The fundamental group of an orientable noncompact surface (in particular an open subset of $\mathbb R^2$) is free. See here. You can realize rather easily a free group on $n$ generators or $\mathbb N$ generators as the fundamental group of a subset of $\mathbb R^2$ - just delete a discrete set of that cardinality. This is a complete characterization.

The fundamental group of an open subset of $\mathbb R^5$ can be whatever you like. Here's a construction. Pick a countable presentation of your group $\langle w_1, w_2, \dots \mid r_1, r_2, \dots \rangle$. Take a 5-ball centered at the origin; attach 1-handles for each $w_i$. (This will be a manifold with boundary, but not a compact one - the handles will head out to infinity. This manifold looks like what you get when you take a circle of radius 1, glue another on to the rightmost point, glue another on to the rightmost point, etc, out to infinity, and take a tubular neighborhood. Think about what happens in $\mathbb R^3$ for inspiration on this picture.) Call this $\Sigma_0$. Inductively suppose we have the manifold $\Sigma_i \subset \mathbb R^5$. Pick a loop in the boundary of $\Sigma_i$ representing $r_i$; by a version of the Whitney embedding theorem, this bounds a disc in $\mathbb R^5 \setminus \text{int} \Sigma_i$. Call a small neighborhood of this disc $D_i$. Let $\Sigma_{i+1} = \Sigma_i \cup D_i$; this has killed $r_i$. Now take the limit of these (with care!) to get $\Sigma_\infty$, a 5-manifold with boundary with desired fundamental group in $\mathbb R^5$. Now delete the boundary.

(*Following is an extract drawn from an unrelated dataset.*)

Relaxed structures: Mn3B2O6

In Mn3B2O6, one O atom in 24 (site 1 of 2) was replaced by S or Se. All runs used one cell of 44 atoms, in which the atoms and the lattice relaxed.

Mn3B2O6 (Pnnm), spin-polarized, not the ground state, relaxed in r2SCAN+rVV10:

What I've done here is a more straightforward way of picturing taking an embedding of a 2-dimensional CW complex into $\mathbb R^5$ and taking a regular neighborhood. Because you can give a 2-dimensional CW complex whatever fundamental group, you're done. PVAL assures me in the comments to the question that you can embed a 2-dimensional CW complex with planar 1-skeleton into $\mathbb R^4$, so that pushes the result down one dimension (because you can realize any countable group as the fundamental group of such a thing), but that this is a folklore result (that is, not written down anywhere). See here.

It remains to say something about $\mathbb R^3$. Here's one obstruction. If a finitely generated group is the fundamental group of a noncompact 3-manifold $N$, then there is a compact 3-manifold $M \subset N$ such that $\pi_1(M) \to \pi_1(N)$ is an isomorphism. This is known as Scott's Compact Core theorem. In particular $G = \pi_1(M)$, and thus $G$ is finitely presented. So the fundamental group cannot be finitely generated but not finitely presented. An example is given here.